= REQUIRED ACTIONS =
**1.** Using the beef burgundy transcript, can you answer these questions briefly?
(a) What happens to the fat when the sauce is refrigerated?
(b) For how long will the sauce simmer briskly?
(c) To what level is the heat moved down when the lid goes on?
**2.** Does each statement below agree with the beef burgundy transcript? Reply yes or no for each, and quote the words that decide it.
(a) Every bit of the fat is skimmed off with the spoon.
(b) The sauce is going to be put into a Dutch oven.
(c) The dish is said to look like a shortcut recipe.

= TEXT FOR ANALYSIS =
···
I think it actually tastes
better the second day,

but the best part of it is when
you refrigerate the sauce.

This is from one recipe
of her beef burgundy.

The top level, the fat comes
to the top, it solidifies.

You can actually see
the different layers

and it comes off very easily.

So if you want to make it
a day ahead of time,

refrigerate it.

It's a great way to get rid
of all the fat really simply.

- Yeah, that is a great way.

This is a little bit tricky.

You just have to kind of
skim the spoon delicately

across the top of the surface.

I got most of it.

Got to leave a little bit
in because that makes it

taste good too, right?

- That's reason to do it
this way.

You don't get it all.

- That's right.

So we're going to put this
into a Dutch oven.

This is our only work on the
stove for this whole recipe.

And if you'll give me some
medium-high heat.

We'll let that simmer briskly
for 15 to 20 minutes,

and it'll reduce down
a little bit,

it'll thicken up
almost like heavy cream.

You can see our sauce
is nice and silky,

and thickened up a little bit.

So now we'll just add the beef,
and the mushrooms

and the onions back in.

We're just going to let the beef
and the mushrooms heat up

for about five to eight minutes.

We're just letting everything
warm through.

- I got to say,
this was a shortcut recipe

that was less work,
but it doesn't look

like a shortcut recipe.

- No, it doesn't taste
like it either.

So I'll put the lid on,
we'll move the heat

down to medium low
and in five to eight minutes

it'll be dinner time.
···
= INFORMATION PROVIDED =
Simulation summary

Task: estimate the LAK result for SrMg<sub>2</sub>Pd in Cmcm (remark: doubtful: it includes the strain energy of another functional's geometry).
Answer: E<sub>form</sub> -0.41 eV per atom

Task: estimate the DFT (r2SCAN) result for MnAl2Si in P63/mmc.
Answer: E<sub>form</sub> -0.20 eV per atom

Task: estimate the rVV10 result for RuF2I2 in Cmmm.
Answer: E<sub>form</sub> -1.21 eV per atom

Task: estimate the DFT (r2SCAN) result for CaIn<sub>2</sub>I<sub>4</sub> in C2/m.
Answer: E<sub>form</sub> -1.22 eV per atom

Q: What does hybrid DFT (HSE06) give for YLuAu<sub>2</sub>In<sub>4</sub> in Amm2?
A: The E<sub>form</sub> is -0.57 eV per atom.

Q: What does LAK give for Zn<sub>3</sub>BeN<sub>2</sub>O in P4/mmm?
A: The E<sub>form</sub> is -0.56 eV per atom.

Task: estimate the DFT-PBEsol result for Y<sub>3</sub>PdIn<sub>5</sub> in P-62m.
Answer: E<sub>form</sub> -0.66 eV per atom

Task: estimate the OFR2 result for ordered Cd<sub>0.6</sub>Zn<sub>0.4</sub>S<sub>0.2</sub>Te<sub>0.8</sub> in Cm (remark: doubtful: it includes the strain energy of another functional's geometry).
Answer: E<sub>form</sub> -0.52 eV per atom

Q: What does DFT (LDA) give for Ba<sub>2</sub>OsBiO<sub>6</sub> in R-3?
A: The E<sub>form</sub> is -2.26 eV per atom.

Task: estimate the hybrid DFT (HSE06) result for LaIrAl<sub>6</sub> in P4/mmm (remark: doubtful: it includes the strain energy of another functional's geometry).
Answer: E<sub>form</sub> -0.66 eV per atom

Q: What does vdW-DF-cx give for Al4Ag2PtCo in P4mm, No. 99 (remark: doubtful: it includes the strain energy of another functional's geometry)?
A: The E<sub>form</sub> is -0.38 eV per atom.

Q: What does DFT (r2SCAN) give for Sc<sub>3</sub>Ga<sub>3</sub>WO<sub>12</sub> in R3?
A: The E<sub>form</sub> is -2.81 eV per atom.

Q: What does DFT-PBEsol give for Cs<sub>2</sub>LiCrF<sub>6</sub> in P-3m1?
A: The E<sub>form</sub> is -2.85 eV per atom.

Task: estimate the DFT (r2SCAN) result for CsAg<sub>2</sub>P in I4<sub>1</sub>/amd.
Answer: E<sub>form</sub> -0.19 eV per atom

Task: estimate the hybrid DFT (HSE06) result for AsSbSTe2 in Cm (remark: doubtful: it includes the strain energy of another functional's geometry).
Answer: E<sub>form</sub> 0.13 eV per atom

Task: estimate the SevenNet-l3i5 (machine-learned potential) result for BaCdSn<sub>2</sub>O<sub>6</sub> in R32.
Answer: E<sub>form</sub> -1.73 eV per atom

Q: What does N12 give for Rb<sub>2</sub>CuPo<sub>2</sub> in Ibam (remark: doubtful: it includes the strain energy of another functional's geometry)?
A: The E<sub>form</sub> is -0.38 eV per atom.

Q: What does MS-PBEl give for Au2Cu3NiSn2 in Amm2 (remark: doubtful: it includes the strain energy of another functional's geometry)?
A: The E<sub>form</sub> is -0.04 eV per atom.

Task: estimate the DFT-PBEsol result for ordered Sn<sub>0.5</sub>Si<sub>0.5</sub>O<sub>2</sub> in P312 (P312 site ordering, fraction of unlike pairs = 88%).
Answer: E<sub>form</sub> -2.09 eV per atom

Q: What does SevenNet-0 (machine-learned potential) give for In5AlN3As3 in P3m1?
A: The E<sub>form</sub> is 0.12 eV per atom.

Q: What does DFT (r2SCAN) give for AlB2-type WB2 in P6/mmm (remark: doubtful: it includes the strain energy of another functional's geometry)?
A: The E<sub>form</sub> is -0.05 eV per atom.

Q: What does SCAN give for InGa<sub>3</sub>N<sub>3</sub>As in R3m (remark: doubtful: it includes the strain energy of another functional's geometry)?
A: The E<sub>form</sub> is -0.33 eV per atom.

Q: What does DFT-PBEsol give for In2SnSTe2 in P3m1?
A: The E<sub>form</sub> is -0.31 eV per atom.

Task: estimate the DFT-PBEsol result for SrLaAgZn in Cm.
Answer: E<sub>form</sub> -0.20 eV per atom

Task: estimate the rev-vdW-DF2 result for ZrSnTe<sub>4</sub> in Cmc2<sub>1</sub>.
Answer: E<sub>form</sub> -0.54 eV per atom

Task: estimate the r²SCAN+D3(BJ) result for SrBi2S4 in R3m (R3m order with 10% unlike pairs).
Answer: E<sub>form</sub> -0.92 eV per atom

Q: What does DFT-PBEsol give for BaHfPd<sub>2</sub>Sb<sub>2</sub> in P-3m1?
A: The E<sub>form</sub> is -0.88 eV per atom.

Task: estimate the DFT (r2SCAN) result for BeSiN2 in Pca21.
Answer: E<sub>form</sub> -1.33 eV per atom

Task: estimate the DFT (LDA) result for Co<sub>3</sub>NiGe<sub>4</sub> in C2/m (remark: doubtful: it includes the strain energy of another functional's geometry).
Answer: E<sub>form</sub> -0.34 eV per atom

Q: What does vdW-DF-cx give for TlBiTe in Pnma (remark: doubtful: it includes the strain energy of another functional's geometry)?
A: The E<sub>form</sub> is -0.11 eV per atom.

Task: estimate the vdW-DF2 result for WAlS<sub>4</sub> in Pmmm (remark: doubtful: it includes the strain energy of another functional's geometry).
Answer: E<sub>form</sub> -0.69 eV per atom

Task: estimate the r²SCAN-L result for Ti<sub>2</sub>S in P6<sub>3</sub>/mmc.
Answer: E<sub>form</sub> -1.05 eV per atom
···
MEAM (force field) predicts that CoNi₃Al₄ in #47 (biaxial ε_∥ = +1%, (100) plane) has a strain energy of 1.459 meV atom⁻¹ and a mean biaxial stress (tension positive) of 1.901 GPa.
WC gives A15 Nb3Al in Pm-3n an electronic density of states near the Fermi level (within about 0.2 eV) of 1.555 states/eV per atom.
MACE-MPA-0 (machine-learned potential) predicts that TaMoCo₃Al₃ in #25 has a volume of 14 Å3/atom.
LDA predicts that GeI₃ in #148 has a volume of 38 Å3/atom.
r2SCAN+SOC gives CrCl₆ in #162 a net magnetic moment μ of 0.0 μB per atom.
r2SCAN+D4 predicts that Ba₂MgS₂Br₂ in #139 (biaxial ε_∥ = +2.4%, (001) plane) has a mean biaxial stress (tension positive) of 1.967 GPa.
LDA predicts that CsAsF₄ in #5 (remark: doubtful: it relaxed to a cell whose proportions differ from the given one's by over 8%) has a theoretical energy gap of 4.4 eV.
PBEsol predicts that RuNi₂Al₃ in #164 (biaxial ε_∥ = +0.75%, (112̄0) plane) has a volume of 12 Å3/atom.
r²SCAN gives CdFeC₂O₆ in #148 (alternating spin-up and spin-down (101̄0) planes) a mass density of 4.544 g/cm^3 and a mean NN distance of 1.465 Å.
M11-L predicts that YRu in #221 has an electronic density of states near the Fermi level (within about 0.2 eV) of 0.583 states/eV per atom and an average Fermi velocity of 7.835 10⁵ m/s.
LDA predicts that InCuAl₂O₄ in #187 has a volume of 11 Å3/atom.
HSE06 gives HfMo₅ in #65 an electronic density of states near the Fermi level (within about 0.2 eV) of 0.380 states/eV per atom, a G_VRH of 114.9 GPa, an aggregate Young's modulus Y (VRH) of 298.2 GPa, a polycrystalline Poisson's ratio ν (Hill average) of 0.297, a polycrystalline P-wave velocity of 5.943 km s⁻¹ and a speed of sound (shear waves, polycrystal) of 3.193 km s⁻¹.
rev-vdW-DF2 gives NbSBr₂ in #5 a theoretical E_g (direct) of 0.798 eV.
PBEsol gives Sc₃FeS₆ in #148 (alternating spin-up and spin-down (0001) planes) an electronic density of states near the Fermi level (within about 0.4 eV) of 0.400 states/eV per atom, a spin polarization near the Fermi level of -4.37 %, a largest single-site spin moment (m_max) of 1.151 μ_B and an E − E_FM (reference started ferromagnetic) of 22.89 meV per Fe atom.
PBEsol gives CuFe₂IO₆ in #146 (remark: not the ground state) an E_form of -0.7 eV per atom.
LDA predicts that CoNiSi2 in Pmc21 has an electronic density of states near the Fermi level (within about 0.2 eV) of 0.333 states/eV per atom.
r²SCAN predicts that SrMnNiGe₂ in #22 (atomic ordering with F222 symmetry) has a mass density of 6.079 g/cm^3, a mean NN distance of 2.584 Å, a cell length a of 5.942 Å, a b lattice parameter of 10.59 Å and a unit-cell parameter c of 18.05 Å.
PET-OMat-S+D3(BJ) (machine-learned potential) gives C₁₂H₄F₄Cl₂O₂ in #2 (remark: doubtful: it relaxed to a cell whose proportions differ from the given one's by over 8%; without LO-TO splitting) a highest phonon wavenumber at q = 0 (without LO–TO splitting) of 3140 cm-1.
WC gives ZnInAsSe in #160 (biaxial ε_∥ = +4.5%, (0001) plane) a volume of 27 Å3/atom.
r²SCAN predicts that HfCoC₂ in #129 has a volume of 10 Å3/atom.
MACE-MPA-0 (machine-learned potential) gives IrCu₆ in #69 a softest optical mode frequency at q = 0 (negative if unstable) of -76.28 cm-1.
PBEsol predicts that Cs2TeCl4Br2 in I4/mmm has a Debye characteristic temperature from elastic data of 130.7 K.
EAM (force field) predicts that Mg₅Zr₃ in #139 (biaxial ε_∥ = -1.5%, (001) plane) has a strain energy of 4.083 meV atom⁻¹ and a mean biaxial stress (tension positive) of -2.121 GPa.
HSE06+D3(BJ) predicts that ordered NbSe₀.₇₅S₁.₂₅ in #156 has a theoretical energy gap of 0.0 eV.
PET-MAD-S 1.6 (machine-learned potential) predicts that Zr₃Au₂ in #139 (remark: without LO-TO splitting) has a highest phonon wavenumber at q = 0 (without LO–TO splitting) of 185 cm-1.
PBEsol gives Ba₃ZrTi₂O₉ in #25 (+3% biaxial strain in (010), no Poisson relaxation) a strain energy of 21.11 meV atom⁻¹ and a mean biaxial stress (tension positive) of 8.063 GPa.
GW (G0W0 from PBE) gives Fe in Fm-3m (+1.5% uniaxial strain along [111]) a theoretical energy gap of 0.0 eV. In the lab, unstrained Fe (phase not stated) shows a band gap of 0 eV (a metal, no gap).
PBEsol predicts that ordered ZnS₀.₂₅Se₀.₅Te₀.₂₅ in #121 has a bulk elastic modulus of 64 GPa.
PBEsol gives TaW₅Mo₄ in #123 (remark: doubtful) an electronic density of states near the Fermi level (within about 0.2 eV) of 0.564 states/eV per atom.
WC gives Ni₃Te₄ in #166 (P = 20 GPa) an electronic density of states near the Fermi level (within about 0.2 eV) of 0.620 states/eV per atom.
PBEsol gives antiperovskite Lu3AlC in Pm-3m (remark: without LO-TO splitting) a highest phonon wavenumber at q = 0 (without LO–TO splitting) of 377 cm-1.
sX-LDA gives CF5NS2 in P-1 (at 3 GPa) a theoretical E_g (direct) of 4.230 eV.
···
= ANSWER SECTION =
**1.**
(a) It comes to the top and solidifies.
(b) 15 to 20 minutes.
(c) Medium low.

**2.**
(a) No: "I got most of it."
(b) Yes: "So we're going to put this into a Dutch oven."
(c) No: "it doesn't look like a shortcut recipe."